Polarization is the latest buzz word; it seems. The word originated in the scientific realm and was predominantly used for wave oscillations. Much like sound waves on a guitar string, the action of plucking the string creates a reaction that streams to both ends simultaneously, causing symmetrical vibrations which then turns into sound.
It’s an oversimplification, I know, but the process is so symbolic of our political climate, whoever came up with the term political polarization was a freaking genius.
If we use the video above as an analogy, the fingers plucking the strings are the hot button issues. The right side of the string is one political affiliation, the left, the other. When an issue sound, both parties stream to their side until they hit either the headstock or the bridge.
Congress has worked this way for years, waiting for an issue to strike and immediately streaming to their side of the string. But what they never seem to understand is the string must continue vibrating, even in glorious dissonance, to work correctly.
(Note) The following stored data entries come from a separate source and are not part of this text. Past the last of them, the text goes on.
Simulation summary

According to transition-state theory on RPBE, a single Mo adatom on Ru(0001) with Bi in a quarter of its top layer (remark: not checked against measurements; the adatom is metastable, as it's lower once it enters or rearranges the surface; the clean slab's structure differs between functionals; the added element's arrangement is assumed; the prefactor is assumed, and may be tenfold off) has an atomic exchange rate per path, adatom with surface atom, at 25 °C of 0.0048 s⁻¹, an atomic exchange rate per path, adatom with surface atom, at 100 °C of 6.6 s⁻¹, an atomic exchange rate per path, adatom with surface atom, at 250 °C of 27000 s⁻¹ and an atomic exchange rate per path, adatom with surface atom, at 400 °C of 2.8e+06 s⁻¹.

At the transition-state theory on RPBE with r2SCAN+rVV10's prefactor level, a single Mo adatom on a pseudomorphic Ag bilayer on Mo(110) (remark: not checked against measurements; a lower site may have been missed; the added element's arrangement is assumed; the prefactor is assumed, and may be tenfold off) shows an atomic exchange rate per path, adatom with surface atom, at 25 °C of 690000 s⁻¹, an atomic exchange rate per path, adatom with surface atom, at 100 °C of 1.4e+07 s⁻¹, an atomic exchange rate per path, adatom with surface atom, at 250 °C of 4.3e+08 s⁻¹ and an atomic exchange rate per path, adatom with surface atom, at 400 °C of 2.9e+09 s⁻¹.

At the transition-state theory on r2SCAN+rVV10 level, a single W adatom on In-substituted Ta(110) (In in 1/4 of the top layer) (remark: not checked against measurements; a lower route may have been missed; the added element's arrangement is assumed; the prefactor is assumed, and may be tenfold off) shows an atomic exchange rate per path, adatom with surface atom, at 25 °C of 6.3e-05 s⁻¹, an atomic exchange rate per path, adatom with surface atom, at 100 °C of 0.14 s⁻¹, an atomic exchange rate per path, adatom with surface atom, at 250 °C of 880 s⁻¹ and an atomic exchange rate per path, adatom with surface atom, at 400 °C of 110000 s⁻¹.

According to transition-state theory on PBEsol with r2SCAN+rVV10's prefactor, a single Ir adatom on Cu(100) under 3% of biaxial compression (remark: not checked against measurements; the prefactor is assumed, and may be tenfold off) has an atomic exchange rate per path, adatom with surface atom, at 25 °C of 0.012 s⁻¹, an atomic exchange rate per path, adatom with surface atom, at 100 °C of 9.6 s⁻¹, an atomic exchange rate per path, adatom with surface atom, at 250 °C of 19000 s⁻¹ and an atomic exchange rate per path, adatom with surface atom, at 400 °C of 1.3e+06 s⁻¹.

According to transition-state theory on RPBE with r2SCAN+rVV10's prefactor, a single Mo atom adsorbed on Ag(100) (remark: the same calculation in r2SCAN+rVV10 missed its lab check on barriers; the prefactor is assumed, and may be tenfold off) has an atomic exchange rate per path, adatom with surface atom, at 25 °C of 190000 s⁻¹, an atomic exchange rate per path, adatom with surface atom, at 100 °C of 5.2e+06 s⁻¹, an atomic exchange rate per path, adatom with surface atom, at 250 °C of 2.3e+08 s⁻¹ and an atomic exchange rate per path, adatom with surface atom, at 400 °C of 1.8e+09 s⁻¹.

According to transition-state theory on RPBE with r2SCAN+rVV10's prefactor, a single Mo adatom on Cu-substituted W(110) (Cu in 1/4 of the top layer) (remark: not checked against measurements; the added element's arrangement is assumed; the prefactor is assumed, and may be tenfold off) has an atomic exchange rate per path, adatom with surface atom, at 25 °C of 6e-05 s⁻¹, an atomic exchange rate per path, adatom with surface atom, at 100 °C of 0.13 s⁻¹, an atomic exchange rate per path, adatom with surface atom, at 250 °C of 800 s⁻¹ and an atomic exchange rate per path, adatom with surface atom, at 400 °C of 100000 s⁻¹.

At the transition-state theory on PBEsol level, a single Rh adatom on a pseudomorphic Cu bilayer on Rh(111) (remark: not checked against measurements; the added element's arrangement is assumed; the prefactor is assumed, and may be tenfold off) shows an atomic exchange rate per path, adatom with surface atom, at 25 °C of 2.7e+08 s⁻¹, an atomic exchange rate per path, adatom with surface atom, at 100 °C of 2.5e+09 s⁻¹, an atomic exchange rate per path, adatom with surface atom, at 250 °C of 3.6e+10 s⁻¹ and an atomic exchange rate per path, adatom with surface atom, at 400 °C of 1.6e+11 s⁻¹.

At the transition-state theory on r2SCAN+rVV10 with RPBE's prefactor level, a single Mo adatom on Co(0001) with Pt in a quarter of its top layer (remark: not checked against measurements; functionals disagree on its spin; the added element's arrangement is assumed; the prefactor is assumed, and may be tenfold off) shows an atomic exchange rate per path, adatom with surface atom, at 25 °C of 1.1e-06 s⁻¹, an atomic exchange rate per path, adatom with surface atom, at 100 °C of 0.0069 s⁻¹, an atomic exchange rate per path, adatom with surface atom, at 250 °C of 150 s⁻¹ and an atomic exchange rate per path, adatom with surface atom, at 400 °C of 36000 s⁻¹.

At the transition-state theory on RPBE with r2SCAN+rVV10's prefactor level, a single Cu atom adsorbed on Al(110) (remark: the same calculation in r2SCAN+rVV10 missed its lab check on barriers; the adatom is metastable, as it's lower once it enters or rearranges the surface; the prefactor is assumed, and may be tenfold off) shows an atomic exchange rate per path, adatom with surface atom, at 25 °C of 110000 s⁻¹, an atomic exchange rate per path, adatom with surface atom, at 100 °C of 3.5e+06 s⁻¹, an atomic exchange rate per path, adatom with surface atom, at 250 °C of 1.9e+08 s⁻¹ and an atomic exchange rate per path, adatom with surface atom, at 400 °C of 1.7e+09 s⁻¹.

At the transition-state theory on RPBE with r2SCAN+rVV10's prefactor level, a single Al atom adsorbed on Au(111) (remark: the same calculation in r2SCAN+rVV10 missed its lab check on barriers; the prefactor is assumed, and may be tenfold off; only a scale, as the barrier is under 3 kT) shows an atomic exchange rate per path, adatom with surface atom, at 25 °C of 5.4e+11 s⁻¹, an atomic exchange rate per path, adatom with surface atom, at 100 °C of 8e+11 s⁻¹, an atomic exchange rate per path, adatom with surface atom, at 250 °C of 1.3e+12 s⁻¹ and an atomic exchange rate per path, adatom with surface atom, at 400 °C of 1.6e+12 s⁻¹.

According to transition-state theory on r2SCAN+rVV10, a single Ir adatom on a pseudomorphic Cu bilayer on Ir(111) (remark: not checked against measurements; the adatom is metastable, as it's lower once it enters or rearranges the surface; it's partly embedded in the top layer; the program warned about an electronic state; the added element's arrangement is assumed; the prefactor is assumed, and may be tenfold off; only a scale, as the barrier is under 3 kT) has an atomic exchange rate per path, adatom with surface atom, at 25 °C of 1.8e+12 s⁻¹, an atomic exchange rate per path, adatom with surface atom, at 100 °C of 2.9e+12 s⁻¹, an atomic exchange rate per path, adatom with surface atom, at 250 °C of 5.4e+12 s⁻¹ and an atomic exchange rate per path, adatom with surface atom, at 400 °C of 8.1e+12 s⁻¹.

At the transition-state theory on r2SCAN+rVV10 with PBEsol's prefactor level, a single Cu adatom on Pd(110) (remark: this method missed its lab check on barriers; the slab's magnetism may be an artefact; the prefactor is assumed, and may be tenfold off) shows an atomic exchange rate per path, adatom with surface atom, at 25 °C of 2200 s⁻¹, an atomic exchange rate per path, adatom with surface atom, at 100 °C of 150000 s⁻¹, an atomic exchange rate per path, adatom with surface atom, at 250 °C of 1.8e+07 s⁻¹ and an atomic exchange rate per path, adatom with surface atom, at 400 °C of 2.5e+08 s⁻¹.

According to transition-state theory on RPBE with r2SCAN+rVV10's prefactor, a single Ru atom adsorbed on Mg(0001) (remark: the same calculation in r2SCAN+rVV10 missed its lab check on barriers; the adatom is metastable, as it's lower once it enters or rearranges the surface; functionals disagree on its spin; the prefactor is assumed, and may be tenfold off; only a scale, as the barrier is under 3 kT) has an atomic exchange rate per path, adatom with surface atom, at 250 °C of 2.8e+11 s⁻¹ and an atomic exchange rate per path, adatom with surface atom, at 400 °C of 4.5e+11 s⁻¹.

According to transition-state theory on PBEsol with r2SCAN+rVV10's prefactor, a single Ru atom adsorbed on Nb(100) (remark: the same calculation in r2SCAN+rVV10 missed its lab check on barriers; the prefactor is assumed, and may be tenfold off) has an atomic exchange rate per path, adatom with surface atom, at 25 °C of 1.7e-16 s⁻¹, an atomic exchange rate per path, adatom with surface atom, at 100 °C of 8.5e-11 s⁻¹, an atomic exchange rate per path, adatom with surface atom, at 250 °C of 0.00026 s⁻¹ and an atomic exchange rate per path, adatom with surface atom, at 400 °C of 1.0 s⁻¹.

According to transition-state theory on PBEsol, Mo/Ti(0001) (single adatom, 1.5% biaxial tensile strain) (remark: not checked against measurements; functionals disagree on its spin; the prefactor is assumed, and may be tenfold off) has an atomic exchange rate per path, adatom with surface atom, at 25 °C of 1.1e+06 s⁻¹, an atomic exchange rate per path, adatom with surface atom, at 100 °C of 1.9e+07 s⁻¹, an atomic exchange rate per path, adatom with surface atom, at 250 °C of 5.1e+08 s⁻¹ and an atomic exchange rate per path, adatom with surface atom, at 400 °C of 3.2e+09 s⁻¹.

The image is fitting, isn’t it?
And while our congressional leaders were willing to smother the vibrations of democracy, the American people weren’t. That is, until recently. This instrument, our democracy, the resounding music of freedom and prosperity, has been stifled with arrogance, ignorance, and hatred.
Why is that? Why now? Why can’t we seem to remember we are all on the same freaking string?
I started doing a bit of research on the subject and ran across this explanation. Most of you know I’m a true believer in exploring the dark annals of history. Not only it is fascinating writing fodder, but I happen to believe that we are creatures of habit. If we made the mistake once, and we didn’t learn from it, we certainly can do it again.
“Our time most closely resembles the period after the late 15th century … nothing has happened like the impact of the personal computer and the internet since the advent of the printing press … We live in a time of massive technological disruption of the public sphere. And most of us underestimate it, especially those of us who cling to old ways of getting information.”
Naill goes on to parallel the reformation period with that of today’s society.
I’ll be honest–that scared me a little.
Martin Luther believed the printing press would fulfill the church’s promise to bring the masses to Christ. And while it did bring about significant changes in religion, no one even came close to predicting the upheaval having printing capabilities would bring.
Mass propaganda was used to divide religious sects. Pamphlets meant to insight anger, and violence seeped into the mainstream. Downright heretical books were printed, which sent many on literal witch hunts. There was now a way for informational and revolutionary ideas to be heard throughout the land. And because the middle class had access to written words, the stranglehold of ignorance the upper class had held for centuries was forcibly loosened. Secular books in science became popular, transitioning the world which, of course, spawned an unholy reaction from the church. And the fact that religious monks were no longer solely responsible for book copying made it impossible for the church to control what was being shared.
All of this eventually led to societies across the globe being pulled apart from their fragile seams.
There is still time to veer from the destructive path polarization is leading us down. But to do that, we must allow the issues to resonate within us, to to affect us. And we must listen to those that are affected too, not with the superior arrogance of wanting to be”right,” but with humility and compassion needed to understand. We must keep listening until the sounds wane, wash away, meld into the sweet silence of understanding.
And then we must move onto the next chord–together.